WHAT TO PRODUCE: Exact reproduction required: the lines below from the line with "InAlS2 (space group" to the line with "Nb1 Rb3 Se3", both ends included, and no others.

EXERCISE MATERIAL:

Simulation summary

Ir1 Mn3 (space group I4/mmm, no. 139), biaxial ε<sub>∥</sub> = +2.4%, (001) plane / PBEsol / density of states within about 0.2 eV of the Fermi level: 1.397 states/eV per atom / spin polarisation near the Fermi level: 6.15 % / largest spin moment on one atom: 0.648 μB / energy relative to the unstrained cell: 18.05 meV/atom / mean in-plane stress, positive in tension: 10.50 GPa [expt.: unstrained Ir1 Mn3 (L12 (AuCu3 type), Pm-3m): ordered moment = 2.6 μB (for Mn)]
L12 TiCo<sub>3</sub>, [111] axis strained uniaxially by -0.75% / EAM (force field) / energy relative to the unstrained cell: 0.499 meV/atom / uniaxial stress, positive in tension: -1.702 GPa
C2 Co6 Ga1 Mg1 (space group Fm-3m, no. 225), FM spin arrangement / PBEsol / formation energy: -0.16 eV/atom
La2 Lu1 Sn2 (space group Immm, no. 71), lattice fixed to that of La<sub>2</sub>ScSn<sub>2</sub> / PBEsol / density of states within about 0.2 eV of the Fermi level: 0.892 states/eV per atom / shear modulus (Hill average): 37.39 GPa / Young's modulus (Hill average): 94.51 GPa / Poisson's ratio (Hill average): 0.264 / longitudinal speed of sound in a polycrystal: 3.870 km/s / transverse speed of sound in a polycrystal: 2.192 km/s
Ag2 As1 Cs4 P1 (space group Amm2, no. 38), biaxial ε<sub>∥</sub> = +1.6%, (100) plane / PBEsol (remark: doubtful) / electron effective mass: 0.36 m_e
Ca2 Ni1 O6 Pt1 (space group P-3m1, no. 164) / CHGNet 0.3.0+D3(BJ) (machine-learned potential) / lowest optical phonon at the zone centre (negative if imaginary): -91.00 cm⁻¹
Ga1 Ni1 Ta1 (space group P-62m, no. 189), biaxial ε<sub>∥</sub> = -2%, (0001) plane / PET-OMat-S (machine-learned potential) / volume: 14.2 Å³/atom
Ta1 Ti5 (space group P-62m, no. 189), [0001] axis strained uniaxially by -1.2% / PBEsol / density of states within about 0.2 eV of the Fermi level: 1.485 states/eV per atom / energy relative to the unstrained cell: 1.428 meV/atom / uniaxial stress, positive in tension: -1.923 GPa
F6 Li2 Te1 (space group P-31m, no. 162), P-31m chemical order, 33% hetero-pairs / r2SCAN / electron effective mass: 3.15 m_e
Cr1 Cu2 N1 Zn1 (space group P4/mmm, no. 123) / PBEsol (remark: without LO-TO splitting) / highest zone-center phonon: 610 cm-1
Br5 Na3 Rb2 (space group C2/m, no. 12) / mTASK / electron effective mass: 0.42 m_e
Ge4 Hf1 V6 Zr1 (space group Amm2, no. 38) / PET-OMat-S (machine-learned potential) / bulk modulus: 156 GPa
h-BN (space group P63/mmc) / HSE06@PBE / calculated band gap: 4.81 eV [expt.: band gap = 5.96 eV (hexagonal, quasi-direct)]
In2Al2Se3Te (space group Pm) / rev-vdW-DF2 / formation energy: -0.54 eV/atom
ZnSnGePAs (space group P1) / PBEsol / lowest optical phonon at the zone centre (negative if imaginary): 58.64 cm⁻¹
CO2 (space group Pbcn), at 1 GPa / r²SCAN+D3(BJ) / volume: 13.1 Å³/atom [expt.: CO2 (Pa-3) at ambient pressure: volume = 14.82 Å³/atom (150 K, diffraction)]
Ag1 Ni1 Rh1 Ru3 (space group Amm2, no. 38) / PBEsol / density of states within about 0.2 eV of the Fermi level: 1.527 states/eV per atom
magnesium metasilicate post-perovskite (space group Cmcm, no. 63) / PBEsol / formation energy: -2.74 eV/atom [expt.: MgSiO3 (enstatite, Pbca): formation enthalpy = -1549 kJ/mol (298 K)]
InAlS2 (space group C2/c) / r2SCAN (remark: without LO-TO splitting) / highest zone-center phonon: 508 cm-1
2H-YCuO2 (space group P63/mmc) / r2SCAN / lattice constant a: 3.531 Å / lattice constant c: 11.37 Å / density: 4.991 g/cm³ / mean distance to the nearest neighbour: 1.933 Å / shortest distance from Cu to its first shell of neighbours: 1.816 Å / longest distance from Cu to its first shell of neighbours: 1.816 Å [expt.: a = 3.522, c = 11.42 Å (powder)]
TiSnTaS6 (space group R3), +1.6% biaxial strain in the (0001) plane, other dimensions held / rVV10 / density of states within about 0.2 eV of the Fermi level: 0.229 states/eV per atom / energy relative to the unstrained cell: 5.099 meV/atom / mean in-plane stress, positive in tension: 2.265 GPa
BaPdZn3 (space group Pm-3m), at 6 GPa / HSEsol / density of states within about 0.2 eV of the Fermi level: 0.356 states/eV per atom
Nb1 Rb3 Se3 Te1 (space group Cc, no. 9) / LDA (remark: doubtful: it includes the strain energy of another functional's geometry) / formation energy: -1.06 eV/atom
Ag1 Bi2 F8 (space group C2/m, no. 12), under 15 GPa pressure / mBEEF / calculated band gap: 0.00 eV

REPLY:
InAlS2 (space group C2/c) / r2SCAN (remark: without LO-TO splitting) / highest zone-center phonon: 508 cm-1
2H-YCuO2 (space group P63/mmc) / r2SCAN / lattice constant a: 3.531 Å / lattice constant c: 11.37 Å / density: 4.991 g/cm³ / mean distance to the nearest neighbour: 1.933 Å / shortest distance from Cu to its first shell of neighbours: 1.816 Å / longest distance from Cu to its first shell of neighbours: 1.816 Å [expt.: a = 3.522, c = 11.42 Å (powder)]
TiSnTaS6 (space group R3), +1.6% biaxial strain in the (0001) plane, other dimensions held / rVV10 / density of states within about 0.2 eV of the Fermi level: 0.229 states/eV per atom / energy relative to the unstrained cell: 5.099 meV/atom / mean in-plane stress, positive in tension: 2.265 GPa
BaPdZn3 (space group Pm-3m), at 6 GPa / HSEsol / density of states within about 0.2 eV of the Fermi level: 0.356 states/eV per atom
Nb1 Rb3 Se3 Te1 (space group Cc, no. 9) / LDA (remark: doubtful: it includes the strain energy of another functional's geometry) / formation energy: -1.06 eV/atom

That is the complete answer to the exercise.